6 Responses to Me, I’m voting for Hillary not because she’s a woman—but because I am.

  1. Darrin Hodges says:

    “I thought Demon Lover: On the Sexuality of Terrorism was kinda odd too.”

    Odd? It was bizarre.

  2. Dr. Cam says:

    I thought it was awesome.

  3. Liam says:

    I thought it was fucking boring. Though i did read it on a plane…

  4. @ndy says:

    I read the first edition (1989). The second edition was published in the wake — literally a few months — of 9:11, only with a new chapter tacked on the end about that event. From what I can recall, the basic thesis was that modern, patriarchal masculinity is intrinsically violent, and ‘terrorism’ its ideal expression. The most critical review I can find online is by Ann Murphy, Patriarchy Breeds Terrorism, Peacework, March 2005.

    I enjoyed reading Demon Lover — well, parts of it anyway — even if I thought it rather ‘odd’, or infuriating — by which I mean overly-didactic — and in reference to anarchist terrorism of the late nineteenth century, deeply flawed in terms of its understanding of the political and social context within which such acts took place. On the whole, the emphases of the text flow from the author’s basic political commitments and conceptual framework (men vs. women), which I don’t accept; nevertheless, I think Morgan makes an interesting case. And in a sense, I think some of the flaws in her arguments are revealed in her barracking for Hillary.

  5. Rad Geek says:

    The original “Goodbye to All That” is one of my favorite short essays in the world. So it’s a bit disappointing to see someone who once wrote this:

    Goodbye to those simple-minded optimistic dreams of socialist equality all our good socialist brothers want us to believe. How merely liberal a politics that is! How much further we will have to go to create those profound changes that would give birth to a genderless society. Profound, Sister. Beyond what is male or female. Beyond standards we all adhere to now without daring to examine them as male-created, male-dominated, male-fucked-up, and in male self-interest. Beyond all known standards, especially those easily articulated revolutionary ones we all rhetorically invoke. Beyond—to a species with a new name, that would not dare define itself as Man.

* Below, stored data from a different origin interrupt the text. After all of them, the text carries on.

AM05 run on AlGaSnBi2 [P42/mmc] finished: energy of formation = 0.13 eV/atom
rev-vdW-DF2 run on TaSiAs [P3112] finished: energy of formation = -0.22 eV/atom
vdW-DF2 run on Lu3S4 [C2/m] (remark: doubtful: it includes the strain energy of another functional's geometry) finished: energy of formation = -2.20 eV/atom
r2SCAN+rVV10 run on Ti3Ir2Cu [P-3m1] (remark: doubtful: it includes the strain energy of another functional's geometry) finished: energy of formation = -0.72 eV/atom
rVV10 run on NbHfSTe3 [P3m1] finished: energy of formation = -0.69 eV/atom
PBEsol+D3(BJ) run on HAlSeO5 [C2/c] (remark: doubtful: it includes the strain energy of another functional's geometry) finished: energy of formation = -1.38 eV/atom
DFT-LDA run on triniobium aluminide (Nb3Al) [P4/mmm] (remark: doubtful: it includes the strain energy of another functional's geometry) finished: energy of formation = -0.14 eV/atom; vs lab value: Nb3Al (Pm-3n): formation enthalpy -0.2 eV/atom (powder, 298 K, Knudsen effusion vapour pressure)
DFT (r2SCAN) run on Pd7V3 [C2/m], spins ferromagnetic finished: energy of formation = -0.26 eV/atom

Computed values

| formula | space group | case | functional | result | measured |
|---|---|---|---|---|---|
| TaNbAsP | Imm2 | at 10 GPa | LDA | density of electronic states g(E) within roughly 0.2 eV on either side of the Fermi level 0.149 states/eV per atom | - |
| Y3Ir2Ga2Sb2 | C2/m | +1.5% uniaxial strain along [001] | PBEsol | calculated electronic band gap 0.00 eV | - |
| orthorhombic MnSnBi | Fmmm | -2.25% biaxial (010) strain at constant perpendicular cell length | LDA | net magnetic moment μ 0.93 μB/atom | - |
| tetragonal FeNi₃CuAl₃ | P4mm | - | PET-OMat-S (machine-learned potential) | B0 166 GPa | - |
| hexagonal In₂SeS | P6̄m2 | - | LDA | average electron effective mass 0.07 m_0 | - |
| rhombohedral Cs₂FI | R3̄m | pressure: 6 GPa | PBE0@PBE | calculated lowest direct bandgap 5.474 eV | - |
| monoclinic Li₂H₂SeO₅ | P2₁ | -0.8% [001] uniaxial strain | PBEsol | total energy per atom referenced to zero strain 0.152 meV/atom; uniaxial stress σ (positive in tension) -0.297 GPa | - |
| orthorhombic hafnium pentatelluride | Cmcm | - | PBE+D3(BJ) | lattice parameter along the a axis 3.956 Å; length of lattice vector b 14.26 Å; lattice parameter c 13.49 Å; ρ 7.127 g/cm^3; avg. NN distance rNN 2.889 Å; shortest Te nearest-neighbour distance 2.796 Å | a = 3.964, b = 14.443, c = 13.684 Å (10 K, powder diffraction, on the paper's own axes), density 6.858 g/cm³ (X-ray lattice constants) |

According to r2SCAN+rVV10, (1-ethyl-1,4-cyclohexadiene)(ethylbenzene)ruthenium adsorbed on a full inhibitor layer of butanethiol (bound by BuSH → C4H9S* + ½ H2; 5.6 per nm²) on TiN(100) (clean surface) (slab cell with a surface area of 1.78 nm²) (remark: the reference layer relaxed to a lower form) has a shortest H···H distance between the molecule and an inhibitor of 2.25 Å, a z-position of the precursor Ru relative to the top heavy atom of the undisturbed layer of 4.5 Å and a total Bader charge of the adsorbed molecule of 0.01 e.
According to r2SCAN+rVV10, bis(ethylcyclopentadienyl)ruthenium adsorbed on a full inhibitor layer of butylamine (bound by BuNH2 → C4H10N* + ½ H2; 2.5 per nm²) on clean (0001) surface of ruthenium (slab cell with a surface area of 1.57 nm²) has a shortest H···H distance between the molecule and an inhibitor of 2.05 Å, a z-position of the precursor Ru relative to the top heavy atom of the undisturbed layer of 2.1 Å and a total Bader charge of the adsorbed molecule of -0.02 e.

    … We are rising, powerful in our unclean bodies; bright glowing mad in our inferior brains; wild hair flying, wild eyes staring, wild voices keening; undaunted by blood we who hemorrhage every twenty-eight days; laughing at our own beauty we who have lost our sense of humor; mourning for all each precious one of us might have been in this one living time-place had she not been born a woman; stuffing fingers into our mouths to stop the screams of fear and hate and pity for men we have loved and love still; tears in our eyes and bitterness in our mouths for children we couldn’t have, or couldn’t not have, or didn’t want, or didn’t want yet, or wanted and had in this place and this time of horror. We are rising with a fury older and potentially greater than any force in history, and this time we will be free or no one will survive. Power to all the people or to none. All the way down, this time.

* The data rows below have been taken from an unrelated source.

DFT results

| crystal | system | theory | remark | result |
|---|---|---|---|---|
| SiO2(101) surface (α-cristobalite) bearing 4.9 OH/nm² as single silanols | reaction Zr-O-H* + Hf(NMe2)4 → Zr-O-Hf(NMe2)3* + HNMe2 (next cycle's ligand exchange; following O-H* + ZrCl4 → O-ZrCl3* + HCl and then O-ZrCl3* + H2O → O-ZrCl2(OH)* + HCl and then O-ZrCl2(OH)* + H2O → O-ZrCl(OH)2* + HCl and then O-ZrCl(OH)2* + H2O → O-Zr(OH)3* + HCl; the grafted Zr is bonded to one O and one OH of the surface), 1.63 nm² slab cell | r2SCAN+rVV10 | not checked against measurements | adsorption energy before reaction (negative if bound) -2.11 eV; reaction energy (from the separated reactants to the separated products) -1.51 eV; reaction energy (from the separated reactants to the separated products, at the best site found) -1.74 eV; reaction energy (from the separated reactants to the adsorbed products, before desorption) -2.98 eV; desorption energy of the gaseous product 1.47 eV |
| Si(100)-(2×1), with one F on each dimer atom | etch step F2(g) → F (on a further Si) + F (on its neighbour Ge and a further Si), with the surface's Ge-Si parted (the first reaction of F2 near the Si-Ge dimer bond of (*Ge)2(*GeF)SiF; Ge in place of three of the site's Si neighbours), 1.18 nm² cell | RPBE//r2SCAN+rVV10 | not checked against measurements | adsorption energy before reaction (negative if bound) 0.26 eV; reaction energy (from the separated reactants to the product) -4.91 eV |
## LiAlSe2 (I-42d)
r2SCAN results
bulk modulus B: 41 GPa

## orthorhombic CrRh6Zn5 (#65)
r2SCAN results
theoretical density: 10.35 g/cm³
energy relative to competing phases: 2 meV/atom
atomisation energy per atom: 4.03 eV per atom
density of states at the Fermi energy: 0.46 per eV per atom

## orthorhombic Ba4BeN6Si2 (#70), spin polarization neglected
r²SCAN+rVV10 results
calculated minimum vertical gap between the valence and conduction bands: 1.96 eV

## orthorhombic Fe4Ge4Ho3 (#71)
r2SCAN results
remark: 4f levels left out
calculated bandgap energy: 0.00 eV

## orthorhombic Co2N (#58)
r2SCAN results
theoretical density: 7.97 g/cm³
energy relative to competing phases: 197 meV/atom
atomisation energy per atom: 4.56 eV per atom
density of states at the Fermi energy: 0.30 per eV per atom
experiment: density = 7.66 g/cm³ (X-ray density)

## BaAl4Se7 (Pc)
G₀W₀@r²SCAN, before the exciton results
calculated G₀W₀ quasiparticle gap (excitonic effects neglected): 4.29 eV

## rhombohedral NaScSe2 (#166)
r2SCAN results
net magnetic moment μ: 0.00 μB per atom

## BaCaTe4 (P4/nbm)
r2SCAN results
E_f: -1.32 eV per atom

## tetragonal KN3 (I4/mcm)
DD-RSH-CAM results
calculated DD-RSH-CAM direct–fundamental gap difference E_g,dir − E_g: 0.00 eV

## K2NaGaAs2 (Ibam)
r2SCAN results
bulk modulus B: 24 GPa

## SnGe7 (P-43m)
r2SCAN results
theoretical density: 5.34 g/cm³
energy relative to competing phases: 31 meV/atom
atomisation energy per atom: 3.76 eV per atom
density of states at the Fermi energy: 0.01 per eV per atom

## triclinic BaCl6Rb2 (#2)
r²SCAN+rVV10 results
E_f: -2.06 eV per atom

## monoclinic O5PW (#4)
r²SCAN+U+rVV10 results
theoretical density: 5.17 g/cm³
energy relative to competing phases: -12 meV/atom

## tetragonal Co4Fe3Ga (#123), (100) surface
r2SCAN results
surface energy: 2.50 J/m^2

## chi-Co3W, (10-10) surface
r2SCAN results
surface energy: 2.71 J/m^2

## cubic SnTi3 (#221)
PBEsol results
bulk modulus B: 123 GPa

    … is now drawing on her legacy and turning her talents to churn out endorsements for a triangulating pro-war corporate liberal candidate for President of the United States. I fear that the bottom of “all the way down” has become rather more shallow than it once was.

  6. @ndy says:

    So radgeek, what’s going on? Is this a major deviation on Morgan’s part, or the logical culmination of an earlier political trajectory? Does such support mean the abandonment of any claims to radicality on her part, or is it the sensible course to take when confronted by the admittedly meagre choices on offer, one which, if successful, will actually tend to benefit women on the whole in a way in which the election of other candidates would not?

    More importantly, what is the radical feminist response to an incident such as the following, one involving one of my favourite former Collingwood football *s? And do you agree with ‘Josh’ when he claims that “You all know none of these ‘don’t touch me once i’ve dropped the ball’ girls would last five minutes in the AFL!”?